Counterfeiting has become a serious problem in the electronics industry. Counterfeits range from non-functioning chips filled with lead instead of silicon, to authentic consumer grade chips which are re-labeled to indicate that they are industrial or military grade. An entire industry has emerged to root out counterfeit chips. Samples may be x-rayed or imaged under an electron microscope to verify their authenticity. Counterfeiters have caught on to these types of testing and sometimes include authentic parts in the beginning of a reel and substitute counterfeit parts in the middle of the reel.
If a counterfeit chip ends up in finished products, the results can range from inoperable devices to catastrophic failures.
The best way to avoid counterfeits is to only purchase parts from distributors who are authorized by a component manufacturer to sell their product. Authorized distributors source parts directly from the manufacturer, eliminating the possibility of counterfeits entering their stock. Returns must be kept separated from known good stock to avoid the possibility that returns have been switched for authentic parts. The ECIA (Electronic Component Industry Association) provides good guidelines here, but keep in mind that for a distributor to be considered an “authorized distributor” by the ECIA, they have to be authorized for all manufacturers on their published linecard, but just greater than 50% of their revenues must come from the sale of components from their authorized lines. This means that it’s possible for an “authorized distributor” to sell non-authorized product, as long as it’s not from a manufacturer on their authorized linecard. Be sure that the distributors you buy from are actually authorized by the manufacturer for the components you buy.

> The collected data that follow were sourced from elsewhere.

# Surrogate-model predictions (not calculations)

Crystal  Space group  System  Functional  Remark  Result
P-3m1 Ag2F(01-11) on Pnma Sr3SiO(010)  -  -  ML-r²SCAN+rVV10  this method failed a lab check  work of separation 1.75 J m⁻²
Au6Ga10Mg13Ti8  P-1  -  ML-r²SCAN  -  predicted E_g 0.00 eV
AgBr2Cl5  P1  -  ML-HSE  -  predicted E_g 2.35 eV
F6GaSb  R-3  -  ML-r²SCAN+rVV10  -  K_0 29.5 GPa
Sc4Mn6Si8Ir3  I4/mmm  -  ML-r²SCAN  -  K_0 135 GPa
KLaO6TaY  P4mm  (100) face  ML-r²SCAN  -  ionization potential (IP) 4.66 eV
a-Si19Mg12.2Sc9.3O50N9.5  -  -  ML-r²SCAN  a learned potential made the glass  formation energy -2.78 eV per atom
amorphous silicon-carbon-oxygen-hydrogen (63 at.% Si, 16 at.% C, 11 at.% O and 10 at.% H, ρ = 2.292 g/cm³)  -  -  ML-r²SCAN+rVV10  a learned potential made the glass  E-modulus 117 GPa
sodium tetrafluoroaurate  I4/mcm  temp. 300 K  ML-r²SCAN  -  isotopically pure lattice thermal conductivity 1.60 W m-1 K-1
CaMnO5TiZn  P2_12_12_1  (001) face, from the bulk band edges  ML-HSE  -  ionization potential (IP) 5.26 eV
KZrSc2TeF8  Cc  -  ML-r²SCAN  -  clamped-ion permittivity ε_∞ computed with the r2SCAN functional 3.47
CuO2Y  P6_3/mmc  -  ML-GGA-PBEsol  -  optical dielectric constant 5.01
Nb(110) contact to ML Bi2Se3  -  -  ML-r²SCAN+rVV10 with HSE06 band edges  this method failed a lab check  n-type Schottky barrier -0.42 eV
Rh2SrZn3  Cmcm  -  ML-r²SCAN  -  predicted E_g 0.00 eV
Co3Fe2Sc  P-3m1  -  ML-r²SCAN  -  predicted E_g 0.00 eV
Fe3Mo2O20Sc4Si2  C2/m  -  ML-r²SCAN  -  hole mass 13.4 m_e
B6GaO18Sr6Y  R-3  (10-11) face, from the bulk band edges  ML-r²SCAN  -  ionization potential (IP) 6.45 eV
amorphous Hf59Ba32Si9 oxide  -  -  ML-r²SCAN  a learned potential made the glass  dielectric constant κ (static) 15.0
gold(I) sulfide  Iba2  nitrogen dopant on a sulfur site  ML-DD-RSH-CAM  further charges may be stable  transition level ε(0/-1) measured from the VBM 0.77 eV
crystalline Os3MoN4/a-Al2O3 stack, with 4.5 interfacial O atoms per nm²  -  -  ML-r²SCAN  a learned potential made the glass; this method failed a lab check  effective metal work function 5.40 eV
C15H12ClBrO5  P-1  -  ML-r²SCAN+rVV10  -  m_e* 7.7 m_e
CuHf2Pd8  P4/mmm  palladium interstitial migration, path: the easiest  ML-r²SCAN on a learned potential's paths  -  E_m 0.38 eV
InSe3YZn  Pnma  -  ML-r²SCAN and r²SCAN+rVV10  -  optical dielectric constant 8.1
Ba2I9Li6MgP  R-3m  temp. 300 K  ML-r²SCAN+rVV10  -  isotopically pure lattice thermal conductivity 0.66 W m-1 K-1
Ba4AuBi2  R-3m  -  ML-r²SCAN+rVV10  -  modulus of rigidity (G) 11.8 GPa
Ga0.9375In0.0625As/Al0.625In0.375As on a (001) In0.4375Ga0.5625As substrate  -  -  ML-HSE06 + SOC  this method failed a lab check  conduction-band edge of the second layer above that of the first layer 0.51 eV
B6PSi2  P4/mnc  -  ML-HSEsol  -  static dielectric constant ε_0 9.4
AlF6Li  R-3  (0001) face, from the bulk band edges  ML-r²SCAN  -  ionization potential (IP) 10.81 eV
a-Si26.9La9.2Al2.3O42.5N19.1  -  -  ML-r²SCAN  a learned potential made the glass  predicted band gap E_g including band-tail states 3.35 eV
AlCu2FeS4  I-42m  -  ML-r²SCAN+rVV10  -  hole mass 1.42 m_e
AuCsSe  I4_1/a  -  ML-r²SCAN and r²SCAN+rVV10  -  static dielectric constant ε_0 7.1
Ca6Pd3Sb  P2_1/c  -  ML-r²SCAN  -  formation energy from the elements -0.70 eV per atom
| Compound | Method | Remark | Adhesion energy W<sub>ad</sub> (capped at twice the metal's surface energy) [J/m2] |
|---|---|---|---|
| Pt(001) on TiSi-ended Ti5Si3(10−11) (Mn5Si3 structure) | ML-r2SCAN+rVV10 | this method failed a lab check | 5 |
| Cu (111)/Zr-terminated orthorhombic perovskite-type SrZrO<sub>3</sub> (010) | ML-r2SCAN+rVV10 | this method failed a lab check | 1.1 |
| CuPd (110)/rutile-type RuO<sub>2</sub> (100) | ML-r2SCAN+rVV10 | this method failed a lab check | 1.8 |
| Pd (111)/rutile-type MgF<sub>2</sub> (101) | ML-r2SCAN+rVV10 | this method failed a lab check | 0.6 |
| TiAl (101)/ThH2-type Pt<sub>2</sub>Si (100) | ML-r2SCAN+rVV10 | this method failed a lab check | 3.8 |
| Rh (111)/Si-terminated X1 oxyorthosilicate-type La<sub>2</sub>SiO<sub>5</sub> (010) | ML-r2SCAN+rVV10 | this method failed a lab check | 1.1 |
| Au (001)/rock salt-type VC (110) | ML-r2SCAN+rVV10 | this method failed a lab check | 2.8 |
| NiAl (110)/molybdenum disilicide-type MoSi<sub>2</sub> (110) | ML-r2SCAN+rVV10 | this method failed a lab check | 3.4 |
| Rh (001)/Ti-terminated 211 MAX-type Ti<sub>2</sub>SC (0001) | ML-r2SCAN+rVV10 | this method failed a lab check | 6 |
| Pt (001)/BaO-terminated cubic perovskite-type BaTiO<sub>3</sub> (001) | ML-r2SCAN+rVV10 | this method failed a lab check | 1.0 |
| NiAl (110)/thortveitite-type Y<sub>2</sub>Si<sub>2</sub>O<sub>7</sub> (110) | ML-r2SCAN+rVV10 | this method failed a lab check | 0.9 |
| Pb (111)/S-terminated 211 MAX-type Ti<sub>2</sub>SC (0001) | ML-r2SCAN+rVV10 | this method failed a lab check | 0.9 |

Output of a DFT surrogate for real and hypothetical materials

- hexagonal gallium nitride (10-10) with a cubic barium selenide (100) overlayer: ML-r²SCAN+rVV10 (remark: this method failed a lab check) work of separation 0.79 J/m²
- F-43m InAs(110) on R-3m KNdTe2(10-11): ML-r²SCAN+rVV10 (remark: this method failed a lab check) work of separation 0.39 J/m²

tetragonal intermetallic LaSr2Au4 in I4/mmm was studied in ML-DFT-r2SCAN, where its C12 equals 47 GPa.
Within ML-DFT-r2SCAN, YCu3O2(SeO3)2Cl in Pmmn is found to have a C12 of 72 GPa.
Neural-network predictions for materials that may not exist (not calculations).

Formula	Symmetry	System	Functional	Remark	Result
TlMg₇Be₈S₁₆	P4₃	-	ML-r²SCAN	-	bulk modulus K 73 GPa
a-Si-B-Al-O (cation ratio Si:B:Al = 39:39:22)	-	-	ML-r2SCAN+rVV10	a learned potential made the glass	density 2.17 g/cm³
TaCo4Te6W	P21/m	(10-1) surface	ML-r2SCAN+rVV10	-	vacuum work function 4.66 eV
Sr3Th3Mn2Si10	R-3c	(01-12) surface	ML-RPBE	-	adsorption energy of CO calculated with the RPBE functional -1.21 eV
Gd₃Ho₄InCu₄	P3m1	-	ML-r²SCAN	-	formation energy from the elements -0.24 eV atom⁻¹
Ga₃W₈Mo₄S₂₄	P1	-	ML-r²SCAN	-	average electron effective mass 5.1 m_e
ZnCuSiO₄ (0001)	P6₃22	from the bulk band edges	ML-HSE06	-	ionisation energy 7.14 eV
germanium phosphide (101̄0)	P6̄2m	from the bulk band edges	ML-r²SCAN	-	ionisation energy 4.85 eV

Formula & Symmetry & Case & Theory & Result \\
\hline
iron aluminum silicide Fe$_{3}$Al$_{2}$Si & P$\bar{3}$m1 & (10$\bar{1}$2) surface & ML-RPBE & CO adsorption energy (RPBE) -1.80 eV \\
scandium iridium oxide Sc$_{5}$Ir$_{2}$O$_{12}$ & C2/m & (10$\bar{1}$) surface & ML-RPBE & OH adsorption energy (RPBE) 0.53 eV \\
thorium titanium nitride ThTi$_{7}$N$_{8}$ & Fm$\bar{3}$m & (211) surface & ML-RPBE & CO adsorption energy (RPBE) -1.35 eV \\
Hg$_{2}$TeS & R3m & (11$\bar{2}$3) surface & ML-BEEF-vdW, on RPBE's structures & E$_{ads}$(H) from BEEF-vdW 0.37 eV \\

CaRuAs₂ (P4/nmm, tetragonal) was studied in ML-r2SCAN meta-GGA, where its imaginary dielectric function ε2 (interband only) at 5 eV equals 7.42.
Within ML-r2SCAN meta-GGA, Lu₄La₅ (P6₃/mmc, hexagonal) is found to have a volume per atom of 34.1 Å^3/atom.
La₂Si₂O₇ (P2₁/c, monoclinic) was studied in ML-r2SCAN shifted to the HSE06 gap, where its V-number equals 60.5.
Ga₂S₅ (I4/m, tetragonal) was studied in ML-r2SCAN+rVV10, where its valence-band hole effective mass within the ab plane equals 0.88 m0.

Estimates from a network trained on simulations for known or invented materials.

crystal; symmetry; theory; elastic constant C11 [GPa]
Au₅GaSn₄; P4/mmm, no. 123; ML-r2SCAN meta-GGA; 113
Al₆CaGa₂; P4/mmm, no. 123; ML-r2SCAN meta-GGA; 108
OPb₄Se₃; Pm3̄m, no. 221; ML-r²SCAN+rVV10; 114
Bi₃Cu₂SbSc₁₂; P3̄m1, no. 164; ML-r²SCAN+rVV10; 128
Al₂Sc₅; I4/mmm, no. 139; ML-r2SCAN meta-GGA; 110
CuNp₃S₇Si; P6₃, no. 173; ML-r2SCAN meta-GGA; 117
AuHfSr₃; Pm3̄m, no. 221; ML-r2SCAN meta-GGA; 50
C₂Ti₃; P6̄m2, no. 187; ML-r2SCAN meta-GGA; 413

| formula | symmetry | theory | bandgap calculated with spin–orbit coupling (SOC) [eV] |
|---|---|---|---|
| Cu2Ga5Zn7Al2 | #44 | ML-r²SCAN | 0.0 |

Crystal & Symmetry & Theory & Estimated band gap [eV] \\
\hline
MoFeC$_2$ & P$\bar{3}$m1, #164 & ML-DFT (r2SCAN) & 0.00 \\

Of course there are times where there is no authorized channel to source the required parts. Another organization, the ERAI manages a database of “non-authorized” or “independent” distributors and collects reports of counterfeit part complaints.
Although buying directly from component manufacturers has traditionally been reserved for ultra-high volume production, we’re seeing a trend of component manufacturers offering products directly to the end users via the web. For example Microchip, Analog Devices and Maxim Integrated all sell directly from their websites. Distributors will always provide the value of keeping a broad range of stock on hand which can’t be replaced by individual manufacturers selling directly. But it’s interesting to see manufacturers sell in quantities traditionally sold through distribution.
For such a technologically advanced product category, electronic components are bought and sold using techniques which seem outdated, especially the RFQ system.